Friday, April 25, 2008

The Emerson Institute for Freedom and Culture -- Mission Statement

My wife, Anna, and I will be setting up a nonprofit organization we are tentatively calling "The Emerson Institute for Freedom and Culture" -- a think tank to promote the creation of a naturally classical culture. Below is our mission statement. I would appreciate any feedback, recommendations, etc. on it.

The Emerson Institute for Freedom and Culture

Mission Statement


The Emerson Institute for Freedom and Culture is working to change the culture by promoting progressive natural classicism in the arts and humanities.

Censors of every ideology know the power of the arts and humanities. Culture emerges from the people, who are influenced by the culture. Politicians follow the people; the laws they pass are shaped by their perception of what the people want. Thus, if any long-term support for free markets and personal liberty is to occur, the changes must be made in the culture rather than with the politicians. If we have a culture which promotes freedom, truth, beauty, meaning, value, and virtue, we will have people who will support freedom, truth, beauty, meaning, value, and virtue in their lives as a whole, including in their politics. The top will be changed by changes at the bottom.

Cultures, economies, and free societies are all complex systems. Complex systems have bottom-up self-organization, evolve, are polycentric hierarchies, and involve nonlinear feedback loops. Such systems are generative of growth, freedom, value, meaning, and virtue. Thus, we seek to help create this kind of natural culture, one that is a complex, nonlinear, self-organizing, flexible hierarchy that will allow for greater freedom and creative innovation, limit power, and reduce coercion in favor of mutually beneficial exchange and assent. We also seek to oppose all attempts to create a simple, linear, coercive, rigid, egalitarian culture that makes people weak, passive, irresponsible, lacking in self-control, easily led, incapable of independent thought, nihilistic, and prone to engage in crime and self-destructive behavior – all of which makes a society conducive to the acceptance of totalitarianism.

Any real and lasting societal change must start in the culture – in the arts and humanities.
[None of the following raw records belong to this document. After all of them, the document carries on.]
F on O's site in amorphous In-Ga-Zn oxide (In:Ga:Zn = 2:2:1), at an O site originally bonded to Ga at 1.88 Å, Ga at 1.93 Å, In at 2.13 Å by HSE06 hybrid DFT (remark: a learned potential made the glass; not checked against measurements; one site in one model) → (+1/−1) charge transition level below the CBM -0.62 eV
reaction MoHCp(CO)3* + H* → MoCp(CO)3* + H2* on Mo(110) by r2SCAN+rVV10//rev-vdW-DF2 (remark: this method puts whole depositions too far uphill) → reaction energy with each species adsorbed separately -0.07 eV
tetragonal Ni$_{2}$B (I4/mcm), r2SCAN structure by LAK + Boltzmann transport with a constant relaxation time (remark: the same calculation in r2SCAN missed its lab check on Hall coefficients for a constant mean free path) → ordinary R$_{H}$ (B ∥ a, B → 0, 295 K) 1.28 ×10⁻¹⁰ m³/C, weak-field ordinary Hall constant at 295 K for a c-axis field (positive if hole-like) -0.602 ×10⁻¹⁰ m³/C, directionally averaged low-field Hall coefficient R$_{0}$ at T = 295 K 0.650 ×10⁻¹⁰ m³/C
2×1 reconstruction of the clean Ge(001) surface, reaction SiH2Cl2(g) → SiHCl2* + H* (dissociative adsorption) at neighbouring atoms of two dimers in one row (bare Ge and bare Ge), 2.56 nm² cell by HSE06-D3(BJ)//r2SCAN+rVV10 (remark: not checked against measurements) → adsorption energy of the reactant before it reacts (negative values mean binding) -0.71 eV, reaction energy relative to the separated reactants -1.57 eV
O at the coincidence interface of Cu(111) with two sheets of graphene, one solute atom per 0.66 nm², matched at 12:13 surface cells, rotated by 16.1°, graphene strained by -1.5% and -1.5% by RPBE+D4 (remark: the same calculation in r2SCAN missed its lab check; an idealized interface, with no sites tried inside the graphene) → Δ(2γ_int) per solute atom in the Rice-Wang model, solute on the Cu fracture surface (negative = embrittling) -0.31 eV
gas-phase reaction SiMe3(NC4H8) → SiMe2(NC4H8) + Me, NC4H8: pyrrolidino by a collision-limit estimate on r2SCAN-D4//PBE0-D3(BJ) (remark: not checked against measurements) → maximum possible log10 k∞ at 200 °C, k∞ in s⁻¹ -19.7, maximum possible log10 k∞ at 300 °C, k∞ in s⁻¹ -13.1, maximum possible log10 k∞ at 400 °C, k∞ in s⁻¹ -8.4
gas-phase ligand exchange Ir(hfac)(CO)2 + AlH3 → IrH(CO)2 + AlH2(hfac), hfac: hexafluoroacetylacetonate by transition-state theory with Eckart tunneling on r2SCAN-D4//ωB97X-D3(BJ) (remark: not checked against measurements; overstated, as the saddle lies below the reactants; the pair may be trapped as a complex) → common logarithm of the high-pressure limiting rate coefficient in cm³ molecule⁻¹ s⁻¹ at 100 °C -10.3, common logarithm of the high-pressure limiting rate coefficient in cm³ molecule⁻¹ s⁻¹ at 200 °C -10.9, common logarithm of the high-pressure limiting rate coefficient in cm³ molecule⁻¹ s⁻¹ at 300 °C -11.3, common logarithm of the high-pressure limiting rate coefficient in cm³ molecule⁻¹ s⁻¹ at 400 °C -11.6
amorphous InGaZnO_x (In/Ga/Zn molar ratio 1/2/1), O atom (bonded to 1 In and 2 Ga; to 1 In and 3 Ga without the defect; 2.55 Å from the defect) at interstitial H (charge -1; as H on metal; nearest metals Zn at 1.6 Å, Ga at 1.8 Å, In at 3.1 Å, Ga at 3.2 Å and Ga at 3.2 Å) by HSE06 on r2SCAN geometries (remark: such values missed their lab check; a learned potential made the glass; usually not the lowest form at this charge) → C_Q(¹⁷O) 4.51 MHz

If the people are to believe in freedom, truth, beauty, meaning, value, and virtue, then our arts and humanities must create or reconstruct freedom, truth, beauty, meaning, value and virtue in works which address themselves to the average person and not just to the specialist. In other words, we must support works that provide a counterpoint to those postmodern works which promote a simplistic, irrational, unbeautiful, nihilistic worldview that undermines rather than reinforces the creative freedom inherent in the world. Through journals and newsletters, articles and books, scholarly panels, media appearances, and special projects, EIFC strives to reflect the reality of the world as a self-organizing, nonlinear, creative, hierarchical, complex, emergentist system conducive to freedom.

2 comments:

Todd Camplin said...

Go for it! Tell me what I can do to help.

Troy Camplin said...

Well, right now I just need to incorporate so that there will be an actual entity to do things with and through. Once I have the Institute properly incorporated, we'll see what needs to be done. Of course, the first thing we will need will be money, so if you can think of any ideas for getting donations, that would be great. We're going to need some donations prior to getting our tax-free status in order to get it, so we need people who are interested in making donations to get such a thing off the ground without getting the tax deduction this year. I'm hoping to get the paperwork started at the end of next week, when we have the money to do so, to incorporate.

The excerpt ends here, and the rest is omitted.